On Tue, Jan 27, 2009 at 1:06 PM, Peder Hedlund <peder(a)musikhuset.org> wrote:
Quoting Ken Restivo <ken(a)restivo.org>rg>:
And here is the next installment in the saga of
trying to get Ingo
RT going on my Asus EEE.
I successfully built and ran the 2.6.26.8-rt12 with the alsa_seq
patch. It ran.
The problem is that neither the Ethernet (atl1e) or wireless
(rt2860sta) work. So I pretty much had to reboot back out of it
immediately.
I've been running the standard kernel from openSUSE 11.0 on my Athlon
2000+ and can get down to at least 5.3ms latency on an Audiophile 2496
using the limits.conf "trick".
limits.conf is just to give users access to realtime capabilities. As
I understand it, the rt patch makes changes to the kernel to give
lower realtime speeds through alterations in the way preemption is
handled (my very non-technical understanding). So, they are doing
different things.
That being said, I agree, for normal hobbyist computer music, I have
found a standard debian kernel to give perfectly adequate performance
(of course as long as the user has access to realtime capabilities).
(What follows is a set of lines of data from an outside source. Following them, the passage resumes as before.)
{"formula": "m-HfO2 (101) slab in vacuum (P21/c, 7 cation layers)", "case": "pristine surface", "xc": "r²SCAN+rVV10", "remark": "the same calculation in HSE06 missed its lab check; the k-mesh can miss a band edge", "ionisation energy (from the bulk band edge, mean of both faces) [eV]": 6.35}
{"formula": "hydroxylated α-cristobalite SiO2(101) with 4.9 single silanols per nm²", "case": "etch step H(g) → H (on its neighbour O), with none of the surface's bonds parted (the first reaction of H• near the Si-O back bond of (*O)2(*S)SiF; S in place of one of the site's O neighbours), in-plane supercell area: 1.63 nm2", "xc": "HSE06-D3(BJ)//r²SCAN+rVV10", "remark": "this method missed its lab check on barriers; another bond may react more easily; semilocal DFT tends to lower or remove radicals' barriers", "activation barrier (from the adsorbed state) [eV]": 1.63, "transition-state energy (relative to the separated reactants) [eV]": 1.60, "reverse barrier [eV]": 0.78, "overall barrier (largest rise from any state to a later one) [eV]": 1.63}
{"formula": "dissociation of Ru(acac)2* into Ru(acac)* and acac* on the Ru(10-15) surface", "case": "acac: acetylacetonate", "xc": "harmonic transition-state theory on r²SCAN+rVV10//rev-vdW-DF2", "remark": "the same calculation in rev-vdW-DF2 missed its lab check on barriers; the barrier may be too low, as DFT didn't follow the whole path", "log10 of the forward rate constant in s⁻¹ (200 °C)": 8.6, "log10 of the forward rate constant in s⁻¹ (300 °C)": 9.2, "log10 of the forward rate constant in s⁻¹ (400 °C)": 9.7, "log10 of the backward rate constant in s⁻¹ (300 °C, per site at unit coverages)": 3.9}
{"formula": "the reaction N2* → 2 N* on Rh(111) precovered with 9.9 O per nm²", "case": "1.01 nm² cell", "xc": "optB88-vdW//rev-vdW-DF2", "remark": "the same calculation in rev-vdW-DF2 missed its lab check on clean surfaces' barriers; the barrier may be too high, as the path starts above the reactants' lowest state; the layer rearranges into a higher form than its reference, and a lower one may exist; the search may have missed a lower arrangement of the layer; it binds differently on the clean surface", "energy of the transition state less that on the clean surface, both relative to the gas [eV]": 2.09}
{"formula": "heavily gallium-doped 4H-SiC (P6_3mc) with 1.56% silicon-site substitution (7.6×10²⁰ cm⁻³)", "case": "ordered array of neutral impurities on hexagonal (h) sites, 4 nearest-neighbor C, pure host's r2SCAN lattice, local symmetry 3m, spin-orbit coupling neglected", "xc": "TASK on r²SCAN geometries", "remark": "the same calculation in HSE06 missed its lab check; another form is close in energy, and other methods may prefer it", "optical effective mass along c (undoped host with as many holes in rigid bands) [m_e]": 0.990, "optical effective mass perpendicular to c (undoped host with as many holes in rigid bands) [m_e]": 1.08}
{"formula": "amorphous In-Ga oxide (In:Ga = 1:2)", "case": "O atom (bonded to 2 In and 1 Ga at 1.87 to 2.16 Å), defect-free, quenched sample 1", "xc": "r²SCAN with semicore states", "remark": "such values missed their lab check; a learned potential made the glass", "quadrupole coupling C_Q of ¹⁷O [MHz]": 5.69}
{"formula": "reaction Si3H8* + I* → SiH3SiH2SiH2* + HI* on Si-terminated ZrSi2(021) (axes c < a < b)", "xc": "rev-vdW-DF2", "remark": "this method missed its lab check; a pose with a barely broken bond is lower; the barrier may be too low, as DFT didn't follow the whole path", "activation barrier from the separately adsorbed reactants [eV]": 1.46}
{"formula": "wurtzite ZnO", "sg": "P63mc", "case": "Li_Zn defect, BTE-RTA, T = 300 K, q = -1, n_def = 1e20 cm⁻³, carrier-phonon scattering not included", "xc": "PBEsol (partly with r²SCAN force constants) + T-matrix and Boltzmann transport", "remark": "the same calculation in r2SCAN missed its lab check on dopants that give free carriers; the defect's scattering is probably a little low", "phonon frequency (below which 50% of the heat is carried) [THz]": 1.9, "phonon mean free path (below which 50% of the heat is carried) [nm]": 140}
{"formula": "the reaction CHCHCHCHCHCH* → 2 CHCHCH* on Cu(111)", "xc": "r²SCAN+rVV10//rev-vdW-DF2", "remark": "the same calculation in rev-vdW-DF2 missed its lab check", "activation barrier from the adsorbed reactant [eV]": 1.57}
{"formula": "MgO", "sg": "Fm-3m", "case": "interstitial Ga, in the lowest form on its migration path", "xc": "GGA-PBEsol", "remark": "a rival form or path lies close; not checked against measurements", "relaxation volume (charge +1, Fermi level at the valence band top) [Å³]": 29.9, "relaxation volume (charge +1, Fermi level at the conduction band bottom) [Å³]": 39.7}
{"formula": "aqueous conversion of [MoO2F(OH)3]³⁻ (distorted octahedral, doublet) to [MoO3F(OH)]³⁻ (trigonal bipyramidal, doublet)", "case": "reaction balanced with liquid water", "xc": "PBE0-D3(BJ)/SMD//B3LYP-D4 with no outer waters", "remark": "not checked against measurements", "standard Gibbs energy change at 25 °C [kJ/mol]": 12.8}
{"formula": "a-InGaZnO4 cooled at a rate of 3 × 10¹² K/s", "case": "O atom (neighbours Zn at 1.87 Å (which has 3 O), Ga at 1.94 Å (5 O), In at 2.16 Å (6 O), In at 2.56 Å (5 O); 2.57 Å from the defect) at an O vacancy (charge +1; the missing O was bonded to 2 In and 1 Zn; nearest metals Zn at 1.9 Å, In at 2.0 Å, In at 2.0 Å, Ga at 3.3 Å and Zn at 3.6 Å)", "xc": "r²SCAN", "remark": "not checked against measurements; a learned potential made the glass; this form is never the stable one in HSE06", "isotropic ¹⁷O hyperfine coupling [MHz]": -48.6, "principal ¹⁷O hyperfine value (smallest in size) [MHz]": -39.5, "principal ¹⁷O hyperfine value (middle in size) [MHz]": -39.9, "principal ¹⁷O hyperfine value (largest in size) [MHz]": -66.4}
{"formula": "amorphous Al2O3 with 7.2 OH per nm²", "case": "reaction OH* + CF3C2H4SH → C3H4F3S* + H2O, 1.11 nm² cell", "xc": "rev-vdW-DF2//r²SCAN+rVV10", "remark": "r2SCAN+rVV10 missed its lab check on barriers; a lower path may exist; one patch of a glass that a learned potential made; the slab has a lower form", "activation barrier (from the adsorbed state) [eV]": 0.88, "transition-state energy (relative to the separated reactants) [eV]": 0.03}
{"formula": "gaseous InH2(NH2)", "case": "name: amidodihydridoindium", "xc": "ωB97M-V//ωB97X-D3(BJ)", "In 5p share of the extra electron's orbital in the relaxed anion [%]": 58, "In 5s share of the extra electron's orbital in the relaxed anion [%]": 17, "N 2p share of the extra electron's orbital in the relaxed anion [%]": 10, "H 1s share of the extra electron's orbital in the relaxed anion [%]": 9, "share of the extra electron's orbital in the relaxed anion that lies outside the free atoms' occupied shells [%]": 6, "root-mean-square radius of the extra electron's orbital in the relaxed anion [Å]": 2.3}
{"formula": "short-circuited CoAl(001)/Al0.67Sc0.33N(0001)/CoAl(001) capacitor with a wurtzite film and Al-terminated electrodes", "case": "t = 8 cation layers, ordered zigzag chains of minority cations, CoAl (CsCl type) strained to film, monodomain, abrupt interfaces", "xc": "r²SCAN+rVV10", "remark": "this method missed its lab check; sensitive to spin; includes any change in the interface's bonding", "change in the electron barrier on polarization switching (pointing away from the electrode minus toward it) [eV]": -0.91, "change in the electron barrier on polarization switching (pointing away from the electrode minus toward it, scaled to a thick film) [eV]": -0.85, "effective screening length [Å]": -0.035}
{"formula": "monoclinic HfZrO4", "sg": "Pc", "case": "H_i-C_O complex, polar orthorhombic phase, Hf and Zr in alternate (001) planes, charge 0, spin 1/2, on the O site with 2 Hf and 1 Zr at a mean 2.11 Å, about C1 symmetry, nucleus: Zr with 6 O at 2.05 to 2.29 Å and 1 C at 2.30 Å, 2.3 Å from the atom with the most spin", "xc": "DD-PBE0 on HSE06 geometries", "remark": "this charge is never the stable one; the isotropic part is numerically unsure by about 3 MHz; the isotropic part lacks core polarization", "isotropic ⁹¹Zr hyperfine coupling a [MHz]": -60.1}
DFT results

amorphous SiO2 with 4.1 OH/nm², reaction O-H* + MoF6 → O-MoF5* + HF at a full inhibitor layer of butylphosphonic acid (bound by BuPO3H2 + OH* → PC4H10O3* + H2O; 3.4 per nm²), less one molecule per cell,, supercell area of 1.45 nm²
functional: r2SCAN+rVV10
remark: not checked against measurements; an unconfirmed saddle; one patch of a glass that a learned potential made; the slab has a lower form
transition-state energy relative to the separated reactants: 0.32 eV
E_TS − E_IS, with the adsorbed state as initial state (IS): 1.41 eV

I think it is possible to get a bit obsessional about getting the
lowest possible latency. IIRC I think I read that standard hardware
midi keyboards have a latency of around 10ms, and mechanical organs
can have even more latency?? So, I think it is more a matter of
technique.
With live recording, having a "blip" marker (very technical!! LOL) at
the beginning of each track to line up each recorded track post-hoc
seems to help too, even with very long latencies.